Regular school attendance is critical, starting in the early grades, and there is a lot schools and communities can do to address chronic absence.
That was the message of the Department of Public Instruction’s Director of Integrated Academic and Behavior Systems (and Pathways Regular School Attendance Design Team member) Amy Jablonski to the State Board of Education this week. Amy shared results from studies showing the effects of chronic absence on students’ outcomes (increased absences in later grades, lower achievement levels, and lower graduation rates), clarified that chronic absence starts — and matters — in the earliest grades, and urged that the earlier we act to decrease chronic absence, the better.
Amy also made it clear that there are actionable strategies, for example around transportation and health, that can increase students’ attendance and decrease the numbers of children who are chronically absent from school.

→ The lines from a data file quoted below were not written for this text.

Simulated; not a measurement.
{"formula": "BaEuSn", "space_group": "Pnma", "property": "altermagnetism and spin splitting", "method": {"name": "r²SCAN", "program": "dft", "known_error": "Its classing of a given order agreed with a second analysis for all 137 antiferromagnets in our tests, and r²SCAN overstated the largest splitting by 40% in the one metal that we set against photoemission (Yang et al., arXiv:2405.12575)."}, "notes": ["These values belong to the calculated collinear order, which may well not be the real one, and another order would have others.", "The remaining notes are on the crystal's structure and ground state.", "r²SCAN puts Eu's filled 4f levels too high, which narrows the gap of a compound of divalent Eu or closes it, and its volume can be 5% too small.", "r²SCAN can choose the wrong magnetic order, or give one to a crystal that really has none."], "caution": "Some of these results are doubtful; see the notes after them.", "values": {"is_altermagnet": true, "largest_spin_moment_within_a_sphere_μB": 6.95, "wave_type": "d", "mean_splitting_in_the_top_1_eV_of_filled_states_eV": 0.004, "mean_splitting_in_the_bottom_1_eV_of_empty_states_eV": 0.028, "largest_splitting_in_those_filled_states_eV": 0.107, "is_clearly_below_other_sorts_of_order": false, "best_other_order_less_best_altermagnet_meV_per_magnetic_atom": 2.4}, "structure": {"cell": {"a": 8.934, "b": 5.384, "c": 9.937}, "sites": [["Ba", "4c", 0.0222, 0.25, 0.1813], ["Eu", "4c", 0.144, 0.25, 0.5755], ["Sn", "4c", 0.2697, 0.25, 0.8922]], "relaxed_in": "r²SCAN", "starting_structure": "a calculated one from the Alexandria database"}, "ground_state": {"method": "r²SCAN", "program": "dft", "energy_above_hull_meV_per_atom": 0, "magnetic_order": "antiferromagnetic"}, "notes_on_the_results": {"notes": ["In the calculated order, spins are parallel out to 5.38 Å, and opposed in all of the Eu–Eu pairs at 5.66 Å and in all at 5.96 Å. The real crystal's pattern can be another.", "It is an altermagnet, of d-wave type. No translation or inversion takes one spin's atoms to the other's, but a twofold screw rotation does. So the two spins' bands are split, with a sign that changes across two surfaces through Γ. Of the orders that were searched, the best that isn't an altermagnet lies within 4 meV per Eu of it, which is too close to rank. That compares the best order of each sort on the structure and k-points of the search's rougher runs, and so leaves out what each gains by relaxing. An order that alternates from cell to cell is no altermagnet. For each of the 7 distinct ways to double the cell, the one that is most like this order was also run, with no atom moved from this order's own relaxed structure. The lowest of those, which alternates across the (010) planes, lies within 4 meV per Eu of it, which is too close to rank. The energy that is given for the best other order counts the lowest of the doubled cells too.", "The splittings leave out spin–orbit coupling, and are between each band and the same band of the other spin at its k-point. A mean splitting is over a mesh of 251 k-points that is skewed to keep off the planes where symmetry allows no splitting. The largest splitting found in the top 1 eV of the filled states is 0.11 eV, between −1.04 and −0.93 eV from the valence top, at a point near k = (0.35, 0.14, 0.34). Bands are paired in order of energy, which understates a splitting where they cross. Here k is in the reciprocal axes of the conventional cell.", "The remaining notes are on the crystal's structure and ground state.", "In r²SCAN, a gap as narrow as this crystal's is often half the real one, or less."]}, "run_times": {"this_property": ["r²SCAN single point with band energies (12 atoms, 200 k-points, bands at 125 k-points, spin-polarised): 2.0 min on 16 vCPUs (Intel Xeon).", "r²SCAN single point, 8 runs (spin-polarised): from 16 s to 86 s (both of those: 24 atoms, 48 k-points) on 16 vCPUs, summing to 6.6 min.", "Together these used 2.3 vCPU-hours."]}}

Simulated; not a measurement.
{"formula": "Sr2Mg3ZnSn4", "space_group": "P-4m2", "property": "Bader charges", "method": {"name": "r²SCAN, with Bader's analysis of the density", "program": "our DFT code", "known_error": "In our tests on over 100 crystals, our DFT code's and VASP's mean charges of an element differed by 0.01 e in the median, and by about 0.3 e at most, in perchlorates, where our DFT code's match a calculation with all the electrons."}, "notes": ["Sites are numbered by element in the order of the structure's list, and are given only where an element's atoms differ by 0.05 e or more.", "A Bader charge is not an oxidation state: in a salt it's usually smaller, and in an alloy it also counts how the atoms share the space.", "Our own script averages the atoms' charges, and gives any maximum of the density on a bond between two like atoms of a non-metal or metalloid to those atoms.", "Electrons between the atoms, as in an electride, count as an atom's unless the density has a maximum there.", "The values leave out spin–orbit coupling."], "structure": {"cell": {"a": 4.738, "c": 12.039}, "sites": [["Sr", "2g", 0, 0.5, 0.2428], ["Mg", "1a", 0, 0, 0], ["Mg", "2g", 0, 0.5, 0.639], ["Zn", "1b", 0.5, 0.5, 0], ["Sn", "1c", 0.5, 0.5, 0.5], ["Sn", "1d", 0, 0, 0.5], ["Sn", "2g", 0, 0.5, 0.8674]], "relaxed_in": "r²SCAN", "starting_structure": "a calculated one from the Alexandria database"}, "values": {"mean_charges_e": {"Sr": 1.39, "Mg": 1.45, "Zn": -0.05, "Sn": -1.77}, "charges_of_unlike_sites_e": {"Mg1": 1.5, "Mg2": 1.43, "Sn1": -1.49, "Sn2": -1.48, "Sn3": -2.06}, "mean_basin_volumes_Å3": {"Sr": 22.2, "Mg": 8.0, "Zn": 21.6, "Sn": 45.1}}, "ground_state": {"method": "r²SCAN", "program": "our DFT code", "energy_above_hull_meV_per_atom": 56, "magnetic_order": "none"}, "run_times": {"this_property": ["Our DFT code, r²SCAN single point with Bader charges (10 atoms, 324 k-points): 27 s on 4 vCPUs (AMD EPYC)."]}}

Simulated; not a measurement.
{"formula": "K2PbZnCl6", "space_group": "R-3", "property": "refractive index and optical absorption", "method": {"name": "r²SCAN with spin–orbit coupling, by independent particles, with the shift that would give HSE06's gap without the coupling, and without excitons, local fields or phonons", "program": "dft", "known_error": "In our tests it missed 15 measured gaps of compounds of Tl, Pb or Bi by 0.4 eV on average, mostly too low, and eight refractive indices were 4% too high."}, "notes": ["Each transition is smeared by 0.1 eV, which limits how well an onset is placed.", "In our tests on five halides of Tl or Pb, HSE06's gap with the coupling was 0.4 to 1.0 eV narrower than the measured one.", "The remaining notes are on the crystal's structure and ground state.", "Without spin–orbit coupling, the gap in r²SCAN+rVV10 of a halide of Tl or Pb is typically about 10% too narrow.", "With spin–orbit coupling a gap in r²SCAN+rVV10 is usually too narrow, so it needn't be nearer the real one than the gap without."], "structure": {"cell": {"a": 7.412, "c": 17.22}, "sites": [["K", "6c", 0, 0, 0.2654], ["Pb", "3a", 0, 0, 0], ["Zn", "3b", 0, 0, 0.5], ["Cl", "18f", 0.0336, 0.4318, 0.2475]], "relaxed_in": "r²SCAN+rVV10", "starting_structure": "a calculated one from the Alexandria database"}, "values": {"refractive_index_at_long_wavelengths": 1.86, "electronic_permittivity": 3.45, "refractive_index_at_589_nm": 1.92, "refractive_index_at_589_nm_by_polarisation": {"across c": 1.93, "along c": 1.88}, "birefringence_at_long_wavelengths": 0.044, "birefringence_at_589_nm": 0.049, "abbe_number": 20, "onset_of_direct_absorption_at_1_per_μm_eV": 4.31, "onset_above_band_gap_eV": 0.55, "onset_of_direct_absorption_at_10_per_μm_eV": 4.31, "direct_absorption_at_589_nm_per_μm": 0, "efficiency_of_an_ideal_solar_cell_0.5_μm_thick_by_direct_absorption_percent": 0.0}, "ground_state": {"method": "r²SCAN+rVV10", "program": "dft", "energy_above_hull_meV_per_atom": 62, "magnetic_order": "none"}, "notes_on_the_results": {"notes": ["Every transition is moved up by 0.59 eV, which without the coupling would make the least direct gap 4.64 eV, as in HSE06. The coupling narrows r²SCAN's least direct gap by 0.33 eV, to 3.72 eV, which the shift makes 4.31 eV. It narrows r²SCAN's band gap by 0.32 eV, and the same change turns the 4.09 eV in HSE06 into 3.77 eV.", "Up to 11 eV, the mean ε₂, smoothed by 0.1 eV, has peaks of 4.1 at 4.4 eV, 4.7 at 5.4 eV, 3.8 at 6.6 eV and 5.4 at 10.1 eV.", "Without the coupling, by the same functional and shift, absorption would reach 1 per μm at 4.64 eV, which is 0.55 eV above its band gap of 4.09 eV; the index at 589 nm would be 1.88; the Abbe number would be 23.8; a film's efficiency would be 0.0%."]}, "run_times": {"this_property": ["r²SCAN single point, 2 runs (10 atoms): 8 s (50 k-points) and 19 s (162 k-points) on 4 vCPUs (Intel Xeon).", "r²SCAN single point with band energies, 2 runs (10 atoms, 50 k-points): 14 s (bands at 14 k-points) and 27 s (bands at 42 k-points) on 4 vCPUs (Intel Xeon).", "HSE06 single point with band energies (10 atoms, 3×3×3 k-mesh, bands at 3 k-points): 11 s on 16 vCPUs (Intel Xeon).", "r²SCAN+SOC single point with band energies (10 atoms, 50 k-points, with a search for the band edges over many further k-points): 5 s on 16 vCPUs (AMD EPYC).", "r²SCAN+SOC single point with independent-particle optics (10 atoms, 80 k-points, 2,160-point k-mesh for the optics, 186 bands): 7.5 min on 16 vCPUs (Intel Xeon).", "r²SCAN single point with independent-particle optics (10 atoms, 80 k-points, 2,160-point k-mesh for the optics, 93 bands): 75 s on 16 vCPUs (Intel Xeon).", "r²SCAN single point with independent-particle optics (10 atoms, 4×4×4 k-mesh, 93 bands, k·p interpolation between the k-points): 46 s on 4 vCPUs (Intel Xeon).", "Together these used 2.5 vCPU-hours."]}}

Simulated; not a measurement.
{"formula": "Sc3MgN", "space_group": "Pm-3m", "property": "electric field gradients and quadrupole couplings", "method": {"name": "r²SCAN", "program": "dft", "known_error": "In our tests on 74 crystals, 83 quadrupole couplings of various elements lay typically 10% from the measured ones, and within 25% four times in five, though small ones can be far off."}, "notes": ["The gradients are for atoms at rest. Vzz is the tensor's principal value of largest size. A coupling is the size of eQVzz/h, for the isotope's tabulated quadrupole moment Q (Stone, IAEA, INDC(NDS)-0833, 2021)."], "structure": {"cell": {"a": 4.512}, "sites": [["Sc", "3c", 0, 0.5, 0.5], ["Mg", "1a", 0, 0, 0], ["N", "1b", 0.5, 0.5, 0.5]], "relaxed_in": "r²SCAN", "starting_structure": "a calculated one, made by putting other elements into a structure from the Materials Project or the Crystallography Open Database and relaxing it with the learned potential PET-OMat"}, "values": {"sites": {"Sc": {"Vzz_1e21_V_per_m2": -5.69, "asymmetry": 0.0, "Vzz_axis": "along ⟨100⟩ (towards a neighbouring N)", "isotope": "45Sc", "quadrupole_coupling_size_MHz": 30.2, "highest_NQR_line_MHz": 6.48}, "Mg": {"Vzz_1e21_V_per_m2": 0.0}, "N": {"Vzz_1e21_V_per_m2": 0.0}}}, "ground_state": {"method": "r²SCAN", "program": "dft", "energy_above_hull_meV_per_atom": 0, "magnetic_order": "none"}, "notes_on_the_results": {"notes": ["Among the atoms of Sc, Vzz lies along 3 different directions."]}, "run_times": {"this_property": ["r²SCAN single point with electric field gradients, 2 runs (5 atoms): 7 s (2,048 k-points) and 11 s (4,394 k-points) on 4 vCPUs (AMD EPYC)."]}}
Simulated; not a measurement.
{"formula": "LaZrF7", "space_group": "P2_1", "property": "band gap under pressure", "method": {"name": "r²SCAN, from cells of slightly less and more volume with the shape and atoms relaxed, at 0 K", "program": "dft", "known_error": "In our tests of r²SCAN on nine mostly stiff crystals without moments, the gap's dE/d ln V was on average 1.0 eV from the measured one and its dE/dP 7 meV per GPa, though a soft crystal's error per GPa can be many times that."}, "notes": ["The remaining notes are on the crystal's structure and ground state.", "The gap of a halide in r²SCAN is typically 25 to 35% too narrow, by our tests."], "caution": "Some of these results are doubtful; see the notes after them.", "structure": {"cell": {"a": 6.36, "b": 5.91, "c": 8.548, "beta": 102.51}, "sites": [["La", "2a", 0.1581, 0, 0.1877], ["Zr", "2a", 0.3103, 0.0101, 0.7234], ["F", "2a", 0.0711, 0.7832, 0.7127], ["F", "2a", 0.0617, 0.6778, 0.0288], ["F", "2a", 0.1028, 0.2722, 0.7074], ["F", "2a", 0.2636, 1.0009, 0.4834], ["F", "2a", 0.3536, 0.019, 0.9637], ["F", "2a", 0.4579, 0.7449, 0.2696], ["F", "2a", 0.4552, 0.2734, 0.2564]], "relaxed_in": "r²SCAN", "starting_structure": "a calculated one from the Materials Project"}, "values": {"gap_slope_with_pressure_meV_per_GPa": null, "gap_slope_with_log_volume_eV": null, "least_direct_gap_slope_with_log_volume_eV": null, "hydrostatic_bulk_modulus_GPa": null}, "ground_state": {"method": "r²SCAN", "program": "dft", "energy_above_hull_meV_per_atom": 33, "band_gap_eV": 7.03, "magnetic_order": "none"}, "notes_on_the_results": {"notes": ["Under pressure the structure rearranges, with atoms moving by up to 0.16 Å, so the numbers that follow may be far off, and don't count as results. With 2% less and more volume (steps of 0.02 in ln V), and the shape and atoms relaxed, the pressure changes by +0.70 and −0.83 GPa, which is a bulk modulus of 38.2 GPa. Each 1% of volume changes a by −0.02%, b by 0.78% and c by 0.28%, and the angles too. The r²SCAN gap changes by +57 meV when squeezed and by −63 meV when stretched, so dE/d ln V is −3.00 eV and dE/dP is 78.5 meV per GPa. The least direct gap changes by +63 meV when squeezed and by −67 meV when stretched, so its dE/d ln V is −3.25 eV and its dE/dP is 85.0 meV per GPa."]}, "run_times": {"this_property": ["r²SCAN relaxation in a fixed cell, 9 runs (18 atoms, 120 k-points): from 13 s (1 step) to 41 s (5 steps) on 16 vCPUs (AMD EPYC), summing to 4.7 min.", "r²SCAN single point with band energies, 3 runs (18 atoms, 36 k-points, bands at 50 k-points): 11 to 14 s each on 16 vCPUs (AMD EPYC), summing to 39 s.", "Together these used 85 vCPU-minutes."]}}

Those solutions need to be tailored by and for the children and families that struggle the most with obstacles to regular attendance — families of color and those living with low income. Amy also urged the Board to look at chronic absence as a community problem that requires both school-based and community solutions, like partnerships with health care providers. She said the state needs to come up with a common definition of chronic absenteeism and improve data collection.
Amy’s presentation about chronic absence was part of the Board’s conversation about the Whole School, Whole Community, Whole Child model, which holds up schools as the ideal place for cross-sector collaboration to address social determinants of health and meet the full spectrum of children’s needs. The Pathways to Grade Level Reading Initiative believes that more children can be reading on grade level by third grade, with aligned, birth-through-age-eight shared measures, policies and practices that address all the domains of children’s lives — health, family and community, and education.